PIERRE, S.D. – Despite a cool and damp spring and early summer, major flooding and high gas prices, South Dakota’s visitor industry showed improvement in 2011.

A new report from IHS Global Insight shows that the total impact of South Dakota’s visitor industry increased by 1.51 percent* in 2011 over 2010.

Tourism’s impact, as defined by IHS Global Insight, includes only those dollars that are retained within South Dakota. It includes core tourism (visitor spending), non-core tourism (spending by tourism industry suppliers), government spending (Tourism’s marketing dollars, Info Center expenditures), private investment in infrastructure, and resident outbound expenditures.

“In 2011, tourism generated 18.7 percent of all state and local tax revenues in South Dakota,” said Gov. Dennis Daugaard. “Tourism continues to be a revenue-generating, job-creating industry year after year, regardless of the challenges it faces.”

2011 Tourism By the Numbers:

  • More than 27,000 jobs were supported by core travel and tourism economic activity
  • Tourism activity generated $271 million in state and local government revenues in 2011
  • Without tourism, each household would pay about $833 more in taxes each year
  • One out of every 11 South Dakota jobs depends on travel and tourism
  • 8.2 percent of visitor spending came from international visitors

“To have even a slight increase after the year we had is a huge testament to the perseverance of our visitor industry,” said Jim Hagen, Secretary of the South Dakota Department of Tourism. “We worked together, adjusted our message, and ended up coming out ahead.”

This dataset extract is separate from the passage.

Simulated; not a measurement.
{"formula": "Sc4Se2S", "space_group": "Cmmm", "property": "plasma frequency and Fermi velocity", "method": {"name": "r²SCAN", "program": "The DFT code and BoltzTraP2 26.3.1", "known_error": "In our tests on 28 metals, its plasma frequencies missed the measured ones by 13% in the median and were mostly too high, most of all in the magnets Fe and FeSn, at 1.7 and 2.6 times the measured."}, "notes": ["BoltzTraP2 interpolated the bands from 4176 irreducible k-points. The sums over the Fermi surface are at 300 K, without spin–orbit coupling. The plasma frequency is Drude's, unscreened. All electrons are taken to have one mean free path λ, which isn't calculated. Correlations that make electrons heavier are left out."], "structure": {"cell": {"a": 7.479, "b": 10.537, "c": 3.76}, "sites": [["Sc", "4g", 0.2598, 0, 0], ["Sc", "4j", 0, 0.2568, 0.5], ["Se", "4e", 0.25, 0.25, 0], ["S", "2c", 0.5, 0, 0.5]], "relaxed_in": "r²SCAN", "starting_structure": "a calculated one from the Alexandria database"}, "values": {"plasma_frequency_eV": 2.61, "rms_fermi_velocity_1e5_m_per_s": 3.39, "resistivity_times_mean_free_path_1e-16_ohm_m2": 26.5, "lowest_plasma_frequency_eV": 2.09, "highest_plasma_frequency_eV": 3.11, "resistivity_times_mean_free_path_along_best_axis_1e-16_ohm_m2": 20.3, "resistivity_times_mean_free_path_along_worst_axis_1e-16_ohm_m2": 41.4}, "ground_state": {"method": "r²SCAN", "program": "dft", "energy_above_hull_meV_per_atom": 96, "magnetic_order": "none"}, "notes_on_the_results": {"notes": ["The plasma frequency is 3.11 eV along c, 2.54 along b and 2.09 along a, with a root mean square of 2.61. On their own k-mesh, these sums have 0.48 states per eV and atom at the Fermi level.", "The resistivity times λ is 20.3 × 10⁻¹⁶ Ω m² along c, 25.3 along b and 41.4 along a, with a harmonic mean of 26.5."]}, "run_times": {"this_property": ["r²SCAN single point with band energies (7 atoms, 324 k-points, bands at 100 k-points): 16 s on 4 vCPUs (AMD EPYC).", "r²SCAN single point with band energies, 9 runs (7 atoms, 324 k-points): from 10 s (bands at 235 k-points) to 32 s (bands at 2,088 k-points) on 16 vCPUs (AMD EPYC), summing to 2.6 min.", "BoltzTraP2, band interpolation and Boltzmann transport, 4 runs (7 atoms): from 3 s (4 bands, 100 irreducible k-points) to 17 s (5 bands, 1,586 irreducible k-points) on 4 vCPUs (AMD EPYC), summing to 30 s.", "BoltzTraP2, band interpolation and Boltzmann transport (7 atoms, 5 bands, 4,176 irreducible k-points): 67 s on 32 vCPUs (AMD EPYC).", "Together these used 80 vCPU-minutes."]}}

The South Dakota Department of Tourism is comprised of Tourism, the South Dakota Arts Council, and the South Dakota State Historical Society. The Department is led by Secretary James D. Hagen.


*This number includes actual numbers from January-October, 2011, and forecasted numbers for November and December, 2011.

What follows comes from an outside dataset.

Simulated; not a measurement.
{"formula": "SmAlO3", "space_group": "Pnma", "property": "the elastic constants, and the bulk, shear and Young's moduli", "method": {"name": "small strains, starting from the crystal as relaxed in PBE", "program": "our DFT code", "run_in": "PBE", "as_run": ["Our DFT code strained the relaxed crystal, in PBE."], "in_general": "The cell is strained slightly along each independent direction, its atoms are relaxed, and the elastic constants are read from the stresses, in the ground state's own method and magnetic order. The moduli are Hill's means for a dense polycrystal at 0 K. They say how a perfect crystal gives at first, and nothing of when it yields or breaks. Our DFT code, VASP or ABINIT gives the forces and stresses, and our own scripts fit the constants to them. Outside our DFT code they also relax the atoms, and they correct VASP's stress for its cutoff.", "caveats": ["Our PAW files hold the 4f electrons of Sm in the core, as those of a trivalent ion, so its 4f moments and levels are left out unless a method treats that shell by name."]}, "notes": ["Our DFT code strained the relaxed crystal, in PBE."], "values": {"bulk_modulus_in_GPa": 179, "shear_modulus_in_GPa": 110, "Young's_modulus_in_GPa": 273}, "structure": {"cell": {"a": 5.36, "b": 7.542, "c": 5.319}, "sites": [["Sm", "4c", 0.0358, 0.25, 0.4912], ["Al", "4a", 0, 0, 0], ["O", "4c", 0.4865, 0.25, 0.5719], ["O", "8d", 0.2186, 0.5386, 0.7195]], "relaxed_in": "PBE", "starting_structure": "a measured one from the Crystallography Open Database"}, "notes_on_the_results": {"notes": ["Elastic constants in GPa (atoms relaxed under strains of about 1%, x along a and y in the plane of a and b): C₁₁ = 269, C₁₂ = 106, C₁₃ = 106, C₂₂ = 302, C₂₃ = 137, C₃₃ = 362, C₄₄ = 133, C₅₅ = 90.5, C₆₆ = 141.", "A polycrystal, by Hill's mean: bulk modulus 179 GPa, shear modulus 110 GPa, Young's modulus 273 GPa, Poisson's ratio 0.25."]}, "run_times": {"this_calculation": ["Our DFT code, PBE relaxation in a fixed cell for the elastic constants, 7 runs (20 atoms, 96 k-points): from 4 s (2 steps) to 26 s (6 steps) on 16 vCPUs, summing to 1.7 min."]}}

In past years, visitor spending numbers and the rate of increase were calculated by Dr. Michael Madden for the Economic and Fiscal Impacts Study. This year, the Department of Tourism contracted solely with IHS Global Insight for economic impact reporting. Because the two have differing methodologies, the 2011 rate of increase from Global Insight should not be compared to the 2010 rate of increase from Dr. Madden.